Sorry, I didn't study deeply. What is the format of the segmentation labels? What does "lane_existence GT have different shapes" mean? We are all straight lines. What should I do now?
@liangjxiong If you refer to the TuSimple/CULane/LLAMAS labeling, you can find their labels have two parts for each image. 1. the segmentation mask, which is H x W x (C + 1), C (max possible number of lanes in pair, we'll get to that later) and extra 1 for background, actually it is often stored as H x W x 1. 2. the lane existence classification label, which determines the existence of each lane class, which is C. And C is the same for each image, if some image don't have C lanes, they simply have 0 on those lanes' labels.

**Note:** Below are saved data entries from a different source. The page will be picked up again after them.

Task: estimate the ML-DFT (r2SCAN) result for intermetallic Ba8PtGa2 [C2/m].
Answer: bulk modulus 14 GPa

Q: What does ML-DFT (r2SCAN) give for intermetallic Ba5Ga5Sn [P-6m2]?
A: The plasma frequency is 2.1 eV.

Q: What does ML-DFT (r2SCAN) give for the yttrium gold silicide Y2Au2Si3 [C2/m]?
A: The plasma frequency is 3.2 eV.

Q: What does ML-r²SCAN with HSE06 band edges give for NbCo2 on Ge(111) (remark: this method failed a lab check)?
A: The electron barrier is 0.5 eV.

Task: estimate the ML-DFT (r2SCAN) result for YSbO3 [P21/c].
Answer: electronic permittivity 4.2

Q: What does ML-hybrid DFT (HSE06) give for the V_Se defect in Mg2ZnSe2S [Cmc21] (remark: further charges may be stable)?
A: The transition level above valence band (0/-1) is 3.5 eV.

Task: estimate the ML-HSE06+SOC result for a SiGe (Ge content 15.625%)/ZnSeTe (Te content 18.75%) heterostructure on Ge(110) (remark: this method failed a lab check).
Answer: hole barrier from the first layer into the second 0.7 eV

Task: estimate the ML-r²SCAN+rVV10 result for melt-quenched amorphous Al0.79Y0.21O0.285N0.81 (remark: a learned potential made the glass).
Answer: formation energy -1.9 eV/atom

Task: estimate the ML-r²SCAN+rVV10 with HSE06 band edges result for a film of monoclinic HfSe3 (001) on anti-Ruddlesden-Popper Ca4P2O (001).
Answer: valence offset (film less substrate) -0.2 eV

Q: What does ML-DFT (r2SCAN) give for intermetallic Ti6ZnGa2 [P-62m]?
A: The formation energy is -0.3 eV/atom.

Q: What does ML-r²SCAN with HSE06 band edges give for vanadium at the Hf position in calcium hafnium oxide Ca2HfO4 [Pbam] (remark: further charges may be stable)?
A: The transition level above valence band (+1/0) is 2.2 eV.

Task: estimate the ML-r²SCAN+rVV10 with HSE06 band edges result for a film of orthorhombic Ca2Si (011) on cubic GaP (110).
Answer: valence offset (film less substrate) 0.8 eV

Task: estimate the ML-DFT (r2SCAN) result for amorphous Sb78Y22 oxide (remark: a learned potential made the glass).
Answer: formation energy -2.1 eV/atom

Task: estimate the ML-HSE06+SOC result for GaAs0.5Sb0.5/In0.5625Al0.4375As on InP(110) (remark: this method failed a lab check).
Answer: electron barrier from the first layer into the second 0.0 eV

Q: What does ML-hybrid DFT (HSE06) give for melt-quenched amorphous 68.2GeO2·15.6Ta2O5·16.2MgO (remark: a learned potential made the glass)?
A: The estimated gap with tail states is 4.7 eV.

Task: estimate the ML-r²SCAN+rVV10 result for bilayer YOBr (remark: this method failed a lab check).
Answer: work of separation 0.24 J/m²

Task: estimate the ML-HSE06+SOC result for a ZnCdSe (Zn content 18.75%)/Zn0.0625Mg0.9375Se0.5Te0.5 heterostructure on ZnTe(001) (remark: this method failed a lab check).
Answer: hole barrier from the first layer into the second 0.0 eV

Task: estimate the ML-r²SCAN+rVV10 result for amorphous Hf52Al17La16Ni15 oxide (remark: a learned potential made the glass).
Answer: Young's modulus 127 GPa

Task: estimate the ML-HSE06+SOC result for a SiGe (Ge content 9.375%)/AlAs heterostructure on Si0.25Ge0.75(001) (remark: this method failed a lab check).
Answer: hole barrier from the first layer into the second 0.5 eV

Q: What does ML-r²SCAN with HSE06's shift give for melt-quenched amorphous 37.1Y2O3·44.8ZrO2·15.4HfO2·2.8Ta2O5 (remark: a learned potential made the glass; this method failed a lab check)?
A: The estimated Tauc gap is 5.2 eV.

Task: estimate the ML-r²SCAN with HSE06 band edges result for the Cl_O defect in Ag2PO3F [C2/c] (in the growth regime where the defect forms most readily) (remark: further charges may be stable).
Answer: formation energy with Fermi level in mid gap 2.1 eV

Q: What does ML-r²SCAN+rVV10 give for a neutral Se vacancy in Cd4MgSe5 [I-4] (Se-rich)?
A: The formation energy is 3.0 eV.

Q: What does ML-DFT (r2SCAN) give for Mg2OSe (102) [I-42d] (from the bulk band edges)?
A: The ionization potential is 6.0 eV.

Q: What does ML-r²SCAN and r²SCAN+rVV10 give for the potassium sodium protactinium telluride K3NaPa2Te6 [C2/m]?
A: The electronic permittivity is 5.5.

Q: What does ML-r²SCAN with HSE06's shift give for melt-quenched amorphous (Ga2O3)0.93(B2O3)0.07 (remark: a learned potential made the glass; this method failed a lab check)?
A: The estimated Tauc gap is 3.5 eV.

Task: estimate the ML-r²SCAN+rVV10 result for the V_As^{0} defect in RbKAs2P [Fmmm] (at the As-rich extreme).
Answer: formation energy 1.3 eV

Note that C is not the maximal possible number of lanes. Lanes are classified as ego-lanes (2 of them), left-right immediate lanes (another 2), and you can add more pairs (for instance TuSimple considers 6). For your case, probably it is 4.
train.txt file format: train / image / 345 1 1 1 0 0 0 Is that right?
@liangjxiong it does seem quite correct, as long as all your images have the same 6 existence flags at the end.
You can add some print
or debug around here to see if some line in train.txt
has parsing issues or 7 flags.
Thank you! I can use my dataset to train the model.
Thank you! I can use my dataset to train the model.
Sounds great! Since you resolved the problem, I'll close this issue. But do feel free to reopen.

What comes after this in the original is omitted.